### Exercise requirements
The response must restate all of the data word for word.

### Collected material
*-*-*
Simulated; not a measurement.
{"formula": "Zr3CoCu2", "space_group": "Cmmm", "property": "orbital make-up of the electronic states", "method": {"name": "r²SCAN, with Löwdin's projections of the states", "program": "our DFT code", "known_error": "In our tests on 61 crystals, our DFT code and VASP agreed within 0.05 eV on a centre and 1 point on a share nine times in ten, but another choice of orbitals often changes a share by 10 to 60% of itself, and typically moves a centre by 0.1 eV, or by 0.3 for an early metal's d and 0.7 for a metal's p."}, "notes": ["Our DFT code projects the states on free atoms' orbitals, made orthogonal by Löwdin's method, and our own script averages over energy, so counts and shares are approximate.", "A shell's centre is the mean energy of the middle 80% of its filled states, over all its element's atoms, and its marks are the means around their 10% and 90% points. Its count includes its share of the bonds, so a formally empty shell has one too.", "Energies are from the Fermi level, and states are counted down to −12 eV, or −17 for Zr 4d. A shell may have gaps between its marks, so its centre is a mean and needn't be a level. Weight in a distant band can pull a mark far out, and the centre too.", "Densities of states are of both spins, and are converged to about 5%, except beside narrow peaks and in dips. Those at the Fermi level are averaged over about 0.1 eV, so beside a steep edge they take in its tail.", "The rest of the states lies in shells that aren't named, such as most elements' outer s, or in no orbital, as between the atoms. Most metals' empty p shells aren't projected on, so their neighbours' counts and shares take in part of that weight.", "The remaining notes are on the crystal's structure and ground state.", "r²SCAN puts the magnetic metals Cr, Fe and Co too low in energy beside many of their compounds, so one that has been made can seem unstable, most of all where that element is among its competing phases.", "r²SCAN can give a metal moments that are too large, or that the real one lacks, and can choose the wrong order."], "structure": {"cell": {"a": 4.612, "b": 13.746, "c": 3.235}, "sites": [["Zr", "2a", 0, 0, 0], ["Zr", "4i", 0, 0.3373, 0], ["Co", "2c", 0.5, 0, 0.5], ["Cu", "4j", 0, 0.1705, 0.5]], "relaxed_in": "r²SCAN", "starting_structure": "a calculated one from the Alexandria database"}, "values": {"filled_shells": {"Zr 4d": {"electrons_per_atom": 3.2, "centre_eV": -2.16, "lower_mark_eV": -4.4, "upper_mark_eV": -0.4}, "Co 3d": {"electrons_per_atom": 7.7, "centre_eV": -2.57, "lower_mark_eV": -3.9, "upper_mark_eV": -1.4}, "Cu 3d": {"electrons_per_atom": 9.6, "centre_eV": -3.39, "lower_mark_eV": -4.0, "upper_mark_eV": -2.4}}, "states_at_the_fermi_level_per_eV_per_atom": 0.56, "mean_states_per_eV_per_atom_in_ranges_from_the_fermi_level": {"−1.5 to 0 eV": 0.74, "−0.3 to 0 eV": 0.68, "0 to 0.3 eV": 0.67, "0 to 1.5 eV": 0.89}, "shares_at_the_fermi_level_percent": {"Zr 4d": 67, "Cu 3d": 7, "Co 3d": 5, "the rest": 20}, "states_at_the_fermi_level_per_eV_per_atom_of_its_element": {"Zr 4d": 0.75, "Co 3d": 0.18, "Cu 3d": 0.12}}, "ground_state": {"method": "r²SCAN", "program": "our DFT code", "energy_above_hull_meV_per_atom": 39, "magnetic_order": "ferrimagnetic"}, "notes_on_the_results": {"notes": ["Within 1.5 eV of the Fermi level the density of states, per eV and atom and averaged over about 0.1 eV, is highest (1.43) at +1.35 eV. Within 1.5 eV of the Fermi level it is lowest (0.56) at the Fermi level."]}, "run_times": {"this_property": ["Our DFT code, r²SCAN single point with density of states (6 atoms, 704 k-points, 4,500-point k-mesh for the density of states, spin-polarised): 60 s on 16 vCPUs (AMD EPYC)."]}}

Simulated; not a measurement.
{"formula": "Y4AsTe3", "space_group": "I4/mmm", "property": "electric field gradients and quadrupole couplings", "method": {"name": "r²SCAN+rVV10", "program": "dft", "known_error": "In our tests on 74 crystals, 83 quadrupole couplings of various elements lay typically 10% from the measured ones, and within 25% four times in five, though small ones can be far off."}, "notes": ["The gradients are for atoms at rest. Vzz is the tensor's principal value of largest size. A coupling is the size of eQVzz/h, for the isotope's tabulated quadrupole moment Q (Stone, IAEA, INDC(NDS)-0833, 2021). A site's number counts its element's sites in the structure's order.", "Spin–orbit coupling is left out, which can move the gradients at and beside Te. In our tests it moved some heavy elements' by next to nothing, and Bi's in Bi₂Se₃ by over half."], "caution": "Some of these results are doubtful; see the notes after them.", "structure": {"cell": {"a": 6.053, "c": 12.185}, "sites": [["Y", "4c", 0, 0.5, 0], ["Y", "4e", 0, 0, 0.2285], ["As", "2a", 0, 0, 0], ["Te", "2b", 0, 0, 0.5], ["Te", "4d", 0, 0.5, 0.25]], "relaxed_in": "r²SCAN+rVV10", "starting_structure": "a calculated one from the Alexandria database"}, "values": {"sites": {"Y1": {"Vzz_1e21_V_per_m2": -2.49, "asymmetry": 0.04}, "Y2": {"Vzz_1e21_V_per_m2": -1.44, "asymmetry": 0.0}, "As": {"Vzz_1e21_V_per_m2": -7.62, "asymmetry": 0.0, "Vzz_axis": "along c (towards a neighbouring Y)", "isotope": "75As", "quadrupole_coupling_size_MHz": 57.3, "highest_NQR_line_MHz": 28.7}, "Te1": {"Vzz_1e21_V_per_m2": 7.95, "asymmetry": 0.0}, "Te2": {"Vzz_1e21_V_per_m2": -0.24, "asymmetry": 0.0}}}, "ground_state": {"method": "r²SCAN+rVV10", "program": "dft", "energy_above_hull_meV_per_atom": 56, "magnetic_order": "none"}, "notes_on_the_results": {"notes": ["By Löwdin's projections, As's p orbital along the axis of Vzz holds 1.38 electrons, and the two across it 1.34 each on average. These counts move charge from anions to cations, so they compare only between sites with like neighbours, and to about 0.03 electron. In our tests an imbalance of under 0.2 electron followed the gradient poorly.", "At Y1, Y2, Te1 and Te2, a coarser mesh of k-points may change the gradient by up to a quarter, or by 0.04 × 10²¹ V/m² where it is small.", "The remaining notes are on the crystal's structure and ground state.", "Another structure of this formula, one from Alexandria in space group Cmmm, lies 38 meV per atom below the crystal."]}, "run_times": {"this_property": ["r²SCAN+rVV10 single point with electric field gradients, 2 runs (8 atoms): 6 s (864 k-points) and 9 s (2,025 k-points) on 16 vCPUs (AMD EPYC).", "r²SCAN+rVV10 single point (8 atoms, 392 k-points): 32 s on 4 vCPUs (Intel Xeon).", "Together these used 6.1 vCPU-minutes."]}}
*-*-*
### Your response
Simulated; not a measurement.
{"formula": "Zr3CoCu2", "space_group": "Cmmm", "property": "orbital make-up of the electronic states", "method": {"name": "r²SCAN, with Löwdin's projections of the states", "program": "our DFT code", "known_error": "In our tests on 61 crystals, our DFT code and VASP agreed within 0.05 eV on a centre and 1 point on a share nine times in ten, but another choice of orbitals often changes a share by 10 to 60% of itself, and typically moves a centre by 0.1 eV, or by 0.3 for an early metal's d and 0.7 for a metal's p."}, "notes": ["Our DFT code projects the states on free atoms' orbitals, made orthogonal by Löwdin's method, and our own script averages over energy, so counts and shares are approximate.", "A shell's centre is the mean energy of the middle 80% of its filled states, over all its element's atoms, and its marks are the means around their 10% and 90% points. Its count includes its share of the bonds, so a formally empty shell has one too.", "Energies are from the Fermi level, and states are counted down to −12 eV, or −17 for Zr 4d. A shell may have gaps between its marks, so its centre is a mean and needn't be a level. Weight in a distant band can pull a mark far out, and the centre too.", "Densities of states are of both spins, and are converged to about 5%, except beside narrow peaks and in dips. Those at the Fermi level are averaged over about 0.1 eV, so beside a steep edge they take in its tail.", "The rest of the states lies in shells that aren't named, such as most elements' outer s, or in no orbital, as between the atoms. Most metals' empty p shells aren't projected on, so their neighbours' counts and shares take in part of that weight.", "The remaining notes are on the crystal's structure and ground state.", "r²SCAN puts the magnetic metals Cr, Fe and Co too low in energy beside many of their compounds, so one that has been made can seem unstable, most of all where that element is among its competing phases.", "r²SCAN can give a metal moments that are too large, or that the real one lacks, and can choose the wrong order."], "structure": {"cell": {"a": 4.612, "b": 13.746, "c": 3.235}, "sites": [["Zr", "2a", 0, 0, 0], ["Zr", "4i", 0, 0.3373, 0], ["Co", "2c", 0.5, 0, 0.5], ["Cu", "4j", 0, 0.1705, 0.5]], "relaxed_in": "r²SCAN", "starting_structure": "a calculated one from the Alexandria database"}, "values": {"filled_shells": {"Zr 4d": {"electrons_per_atom": 3.2, "centre_eV": -2.16, "lower_mark_eV": -4.4, "upper_mark_eV": -0.4}, "Co 3d": {"electrons_per_atom": 7.7, "centre_eV": -2.57, "lower_mark_eV": -3.9, "upper_mark_eV": -1.4}, "Cu 3d": {"electrons_per_atom": 9.6, "centre_eV": -3.39, "lower_mark_eV": -4.0, "upper_mark_eV": -2.4}}, "states_at_the_fermi_level_per_eV_per_atom": 0.56, "mean_states_per_eV_per_atom_in_ranges_from_the_fermi_level": {"−1.5 to 0 eV": 0.74, "−0.3 to 0 eV": 0.68, "0 to 0.3 eV": 0.67, "0 to 1.5 eV": 0.89}, "shares_at_the_fermi_level_percent": {"Zr 4d": 67, "Cu 3d": 7, "Co 3d": 5, "the rest": 20}, "states_at_the_fermi_level_per_eV_per_atom_of_its_element": {"Zr 4d": 0.75, "Co 3d": 0.18, "Cu 3d": 0.12}}, "ground_state": {"method": "r²SCAN", "program": "our DFT code", "energy_above_hull_meV_per_atom": 39, "magnetic_order": "ferrimagnetic"}, "notes_on_the_results": {"notes": ["Within 1.5 eV of the Fermi level the density of states, per eV and atom and averaged over about 0.1 eV, is highest (1.43) at +1.35 eV. Within 1.5 eV of the Fermi level it is lowest (0.56) at the Fermi level."]}, "run_times": {"this_property": ["Our DFT code, r²SCAN single point with density of states (6 atoms, 704 k-points, 4,500-point k-mesh for the density of states, spin-polarised): 60 s on 16 vCPUs (AMD EPYC)."]}}

Simulated; not a measurement.
{"formula": "Y4AsTe3", "space_group": "I4/mmm", "property": "electric field gradients and quadrupole couplings", "method": {"name": "r²SCAN+rVV10", "program": "dft", "known_error": "In our tests on 74 crystals, 83 quadrupole couplings of various elements lay typically 10% from the measured ones, and within 25% four times in five, though small ones can be far off."}, "notes": ["The gradients are for atoms at rest. Vzz is the tensor's principal value of largest size. A coupling is the size of eQVzz/h, for the isotope's tabulated quadrupole moment Q (Stone, IAEA, INDC(NDS)-0833, 2021). A site's number counts its element's sites in the structure's order.", "Spin–orbit coupling is left out, which can move the gradients at and beside Te. In our tests it moved some heavy elements' by next to nothing, and Bi's in Bi₂Se₃ by over half."], "caution": "Some of these results are doubtful; see the notes after them.", "structure": {"cell": {"a": 6.053, "c": 12.185}, "sites": [["Y", "4c", 0, 0.5, 0], ["Y", "4e", 0, 0, 0.2285], ["As", "2a", 0, 0, 0], ["Te", "2b", 0, 0, 0.5], ["Te", "4d", 0, 0.5, 0.25]], "relaxed_in": "r²SCAN+rVV10", "starting_structure": "a calculated one from the Alexandria database"}, "values": {"sites": {"Y1": {"Vzz_1e21_V_per_m2": -2.49, "asymmetry": 0.04}, "Y2": {"Vzz_1e21_V_per_m2": -1.44, "asymmetry": 0.0}, "As": {"Vzz_1e21_V_per_m2": -7.62, "asymmetry": 0.0, "Vzz_axis": "along c (towards a neighbouring Y)", "isotope": "75As", "quadrupole_coupling_size_MHz": 57.3, "highest_NQR_line_MHz": 28.7}, "Te1": {"Vzz_1e21_V_per_m2": 7.95, "asymmetry": 0.0}, "Te2": {"Vzz_1e21_V_per_m2": -0.24, "asymmetry": 0.0}}}, "ground_state": {"method": "r²SCAN+rVV10", "program": "dft", "energy_above_hull_meV_per_atom": 56, "magnetic_order": "none"}, "notes_on_the_results": {"notes": ["By Löwdin's projections, As's p orbital along the axis of Vzz holds 1.38 electrons, and the two across it 1.34 each on average. These counts move charge from anions to cations, so they compare only between sites with like neighbours, and to about 0.03 electron. In our tests an imbalance of under 0.2 electron followed the gradient poorly.", "At Y1, Y2, Te1 and Te2, a coarser mesh of k-points may change the gradient by up to a quarter, or by 0.04 × 10²¹ V/m² where it is small.", "The remaining notes are on the crystal's structure and ground state.", "Another structure of this formula, one from Alexandria in space group Cmmm, lies 38 meV per atom below the crystal."]}, "run_times": {"this_property": ["r²SCAN+rVV10 single point with electric field gradients, 2 runs (8 atoms): 6 s (864 k-points) and 9 s (2,025 k-points) on 16 vCPUs (AMD EPYC).", "r²SCAN+rVV10 single point (8 atoms, 392 k-points): 32 s on 4 vCPUs (Intel Xeon).", "Together these used 6.1 vCPU-minutes."]}}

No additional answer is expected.